Sequence 1: Building Memory Through Landscapes, 2025. Acrylic and premium luster paper on nine 18x24 wooden panels.
Sequence 2: Turkish ID, 2025. Acrylic and premium luster paper on wooden panels. Size varies.
Barnard Art History (Visual Arts) Senior Thesis Project
I create collages that delve into the imperfect nature of personal and collective memory through surrealism. By blending my own photographs with images from family archives, I construct artworks that layer various, sometimes fabricated, narratives—evoking the malleability of the past.

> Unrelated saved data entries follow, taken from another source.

Relaxed structures: C2/c BiVO4(010) on R-3c TeO3(01-12)

1 cell of BiVO4(010) on 1 of TeO3(01-12), with [001] along [2-1-10]; the film is strained by +1.2% and −4.5% in the plane and +2.3% along its normal. The learned potential PET-MAD placed the film on the substrate, for up to three pairs of terminations. DFT then relaxed up to 6 Å on each side of the interface, with the rest of the substrate held and the rest of the film rigid, and the same atoms of each slab alone.

The interface (8 Bi, 68 O, 12 Te and 8 V atoms), relaxed in r2SCAN+rVV10:
96
Lattice="4.883 0 0 0 5.1811 0 0 0 60.48" pbc="T T F"
O 1.808 4.127 7.915
O 3.468 2.418 9.087
O 4.136 5.045 9.189
Te 2.454 4.055 9.59
Te 4.869 1.45 9.939
O 1.648 0.573 10.224
O 0.911 3.06 10.319
O 3.135 3.898 11.457
O 4.087 1.294 11.623
O 1.568 2.102 12.799
O 0.856 4.711 12.782
Te 2.444 3.747 13.292
Te 0.004 1.151 13.371
O 3.319 0.186 13.847
O 4.005 2.777 13.847
O 0.686 1.013 15.122
O 1.755 3.604 15.122
O 3.319 1.84 16.397
O 4.005 4.431 16.397
Te 0 0.869 16.896
Te 2.442 3.459 16.896
O 0.877 2.487 17.395
O 1.564 5.078 17.395
O 4.196 0.724 18.67
O 3.128 3.314 18.67
O 1.564 1.551 19.945
O 0.877 4.141 19.945
Te 0 0.579 20.444
Te 2.442 3.17 20.444
O 4.005 2.198 20.943
O 3.319 4.788 20.943
O 0.686 0.434 22.218
O 1.755 3.025 22.218
O 3.319 1.261 23.493
O 4.005 3.852 23.493
Te 4.882 0.291 24.009
Te 2.442 2.881 23.998
O 0.867 1.924 24.497
O 1.581 4.515 24.496
O 4.175 0.161 25.795
O 3.15 2.725 25.782
O 1.558 0.938 27.002
O 0.836 3.523 26.957
Te 2.396 2.574 27.532
Te 0.017 5.141 27.572
O 3.294 4.181 28.074
O 3.934 1.545 28.185
O 1.656 2.385 29.265
O 0.709 4.872 29.323
V 0.47 3.22 30.606
O 3.75 3.416 30.629
Bi 2.443 0.657 30.728
O 0.621 1.673 31.367
O 1.294 4.253 31.767
O 2.758 1.22 32.965
O 3.94 3.727 33.258
V 3.183 2.474 34.044
Bi 0.709 5.033 34.021
O 1.762 3.215 34.804
O 4.317 1.741 35.09
O 1.905 0.636 35.971
O 4.423 4.367 35.965
Bi 0.724 2.501 36.883
V 3.165 5.091 36.916
O 2.485 3.837 37.844
O 3.853 1.151 37.854
O 1.412 1.152 38.982
O 0.042 3.842 38.987
V 0.722 5.091 39.919
Bi 3.162 2.497 39.95
O 4.344 0.637 40.863
O 1.979 4.367 40.868
O 1.982 1.777 41.881
O 4.347 3.226 41.887
V 0.724 2.5 42.832
Bi 3.166 5.092 42.799
O 0.043 1.246 43.76
O 1.412 3.741 43.77
O 2.483 1.251 44.903
O 3.854 3.743 44.899
V 3.164 2.5 45.835
Bi 0.72 5.087 45.866
O 4.42 1.777 46.784
O 1.902 3.227 46.779
O 1.946 0.61 47.847
O 4.38 4.394 47.848
Bi 0.726 2.499 48.768
V 3.161 5.09 48.82
O 3.892 1.206 49.715
O 2.452 3.785 49.71
O 1.519 1.214 50.705
O 4.832 3.744 50.729
Bi 3.175 2.474 51.609
V 0.723 5.085 51.612
O 4.462 0.693 52.545
O 1.85 4.346 52.576

The strained slab of C2/c BiVO4(010) alone (8 Bi, 32 O and 8 V atoms), relaxed in r2SCAN+rVV10:
48
Lattice="4.883 0 0 0 5.1811 0 0 0 35.84" pbc="T T F"
O 4.415 3.133 6.708
O 1.814 1.651 6.809
Bi 3.117 0.065 7.719
V 0.682 2.543 7.706
O 1.435 3.976 8.477
O 4.767 1.328 8.727
O 2.401 1.24 9.579
O 3.83 3.863 9.641
V 3.179 2.514 10.495
Bi 0.708 5.122 10.55
O 4.377 1.793 11.485
O 1.943 3.18 11.457
O 1.902 0.631 12.547
O 4.42 4.363 12.541
Bi 0.721 2.497 13.46
V 3.162 5.086 13.493
O 3.85 1.146 14.43
O 2.481 3.832 14.421
O 1.409 1.148 15.559
O 0.039 3.837 15.564
Bi 3.159 2.492 16.527
V 0.719 5.086 16.495
O 4.341 0.632 17.44
O 1.976 4.363 17.444
O 1.979 1.772 18.457
O 4.344 3.222 18.463
V 0.721 2.496 19.409
Bi 3.163 5.087 19.376
O 0.04 1.242 20.337
O 1.408 3.737 20.346
O 2.48 1.247 21.48
O 3.851 3.738 21.475
V 3.161 2.496 22.411
Bi 0.717 5.083 22.443
O 4.417 1.772 23.361
O 1.899 3.223 23.356
O 1.943 0.606 24.424
O 4.377 4.39 24.425
Bi 0.723 2.494 25.345
V 3.158 5.086 25.396
O 3.889 1.201 26.291
O 2.449 3.781 26.287
O 1.516 1.209 27.281
O 4.828 3.74 27.306
Bi 3.172 2.469 28.186
V 0.72 5.081 28.188
O 4.459 0.688 29.122
O 1.847 4.341 29.153

The interface (8 Bi, 68 O, 12 Te and 8 V atoms), relaxed in r2SCAN+rVV10:
96
Lattice="4.883 0 0 0 5.1811 0 0 0 57.6" pbc="T T F"
O 1.808 4.127 6.516
O 3.468 2.418 7.687
O 4.136 5.045 7.79
Te 2.454 4.055 8.191
Te 4.869 1.45 8.539
O 1.648 0.573 8.825
O 0.911 3.06 8.92
O 3.135 3.898 10.057
O 4.087 1.294 10.224
O 1.568 2.102 11.399
O 0.856 4.711 11.383
Te 2.444 3.747 11.893
Te 0.004 1.151 11.972
O 3.319 0.186 12.447
O 4.005 2.777 12.447
O 0.686 1.013 13.723
O 1.755 3.604 13.723
O 3.319 1.84 14.998
O 4.005 4.431 14.998
Te 0 0.869 15.497
Te 2.442 3.459 15.497
O 0.877 2.487 15.995
O 1.564 5.078 15.995
O 4.196 0.724 17.27
O 3.128 3.314 17.27
O 1.564 1.551 18.546
O 0.877 4.141 18.546
Te 0 0.579 19.044
Te 2.442 3.17 19.044
O 4.005 2.198 19.543
O 3.319 4.788 19.543
O 0.686 0.434 20.819
O 1.755 3.025 20.819
O 3.319 1.261 22.094
O 4.005 3.852 22.094
Te 0 0.292 22.597
Te 2.441 2.88 22.601
O 0.87 1.916 23.102
O 1.568 4.508 23.105
O 4.176 0.168 24.377
O 3.131 2.726 24.379
O 1.554 0.962 25.647
O 0.84 3.531 25.584
Te 2.399 2.58 26.147
Te 4.875 5.149 26.144
O 3.288 4.184 26.622
O 3.962 1.588 26.732
O 0.558 4.966 27.905
O 1.811 2.592 27.984
O 2.861 0.192 29.045
V 2.123 3.888 29.276
Bi 4.742 1.072 29.574
O 3.178 3.051 30.24
O 0.776 4.306 30.358
O 3.622 0.463 31.63
O 1.112 1.817 31.631
Bi 4.73 3.715 32.447
V 2.304 1.07 32.572
O 1.574 4.844 33.326
O 2.946 2.302 33.538
O 0.498 2.281 34.529
O 4.011 4.97 34.534
V 4.691 1.038 35.466
Bi 2.248 3.625 35.497
O 1.065 0.315 36.415
O 3.43 1.765 36.41
O 1.068 2.906 37.428
O 3.432 4.355 37.434
Bi 2.251 1.039 38.346
V 4.693 3.629 38.38
O 4.012 2.375 39.307
O 0.497 4.87 39.317
O 2.94 4.871 40.446
O 1.569 2.38 40.45
Bi 4.689 1.035 41.413
V 2.249 3.629 41.382
O 3.506 2.905 42.331
O 0.988 4.356 42.327
O 3.509 0.315 43.344
O 0.991 1.764 43.35
V 2.251 1.038 44.296
Bi 4.693 3.63 44.263
O 2.939 2.28 45.233
O 1.57 4.965 45.223
O 0.473 2.286 46.387
O 4.035 4.967 46.39
V 4.691 1.039 47.317
Bi 2.249 3.628 47.358
O 1.068 0.278 48.255
O 3.426 1.801 48.252
O 1.082 2.808 49.217
O 3.419 4.457 49.222
Bi 2.249 1.042 50.096
V 4.69 3.629 50.148
O 3.957 2.466 51.085
O 0.54 4.779 51.094

The strained slab of C2/c BiVO4(010) alone (8 Bi, 32 O and 8 V atoms), relaxed in r2SCAN+rVV10:
48
Lattice="4.883 0 0 0 5.1811 0 0 0 35.84" pbc="T T F"
O 1.476 2.479 6.71
O 2.937 4.803 6.717
V 2.213 3.633 7.648
Bi 4.656 1.037 7.704
O 3.492 2.802 8.57
O 0.942 4.452 8.588
O 3.484 0.274 9.542
O 0.948 1.8 9.541
Bi 4.655 3.625 10.44
V 2.212 1.031 10.476
O 2.873 2.275 11.408
O 1.55 4.963 11.403
O 0.456 2.274 12.572
O 3.969 4.964 12.576
V 4.649 1.032 13.508
Bi 2.206 3.619 13.54
O 1.022 0.308 14.457
O 3.388 1.759 14.453
O 1.026 2.899 15.47
O 3.39 4.348 15.476
Bi 2.209 1.032 16.389
V 4.651 3.622 16.422
O 3.97 2.368 17.35
O 0.455 4.863 17.36
O 1.527 2.373 18.493
O 2.898 4.865 18.488
V 2.208 3.622 19.424
Bi 4.647 1.028 19.456
O 3.464 2.898 20.374
O 0.946 4.349 20.369
O 3.467 0.308 21.387
O 0.949 1.758 21.393
V 2.209 1.031 22.338
Bi 4.651 3.623 22.305
O 2.897 2.273 23.276
O 1.528 4.958 23.266
O 0.431 2.279 24.43
O 3.993 4.961 24.432
V 4.649 1.032 25.36
Bi 2.207 3.621 25.401
O 1.026 0.271 26.298
O 3.384 1.794 26.294
O 1.04 2.801 27.26
O 3.377 4.45 27.264
Bi 2.208 1.035 28.138
V 4.648 3.622 28.19
O 3.915 2.46 29.127
O 0.498 4.772 29.136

My heritage bridges Iraq and Turkey, two countries often represented in ways that diverge sharply from my family’s own memories. Family photos from my father’s side depict Iraq in the seventies—a time viewed as a high point before Saddam’s presidency, before the wars, and before the U.S. invasion. My mother’s side reflects another narrative of Turkey, one deeply connected to my grandfather, who shaped history through his political work and as head of TRT, the Turkish Radio and Television Corporation. Through these collages, I explore how public and private histories intersect, tracing the differences between media portrayals and family memories. My own images, along with photos from my childhood, express how history is intertwined with my identity and my current state of being. Through this project, I aim to reveal the subjectivity embedded in archives and memory.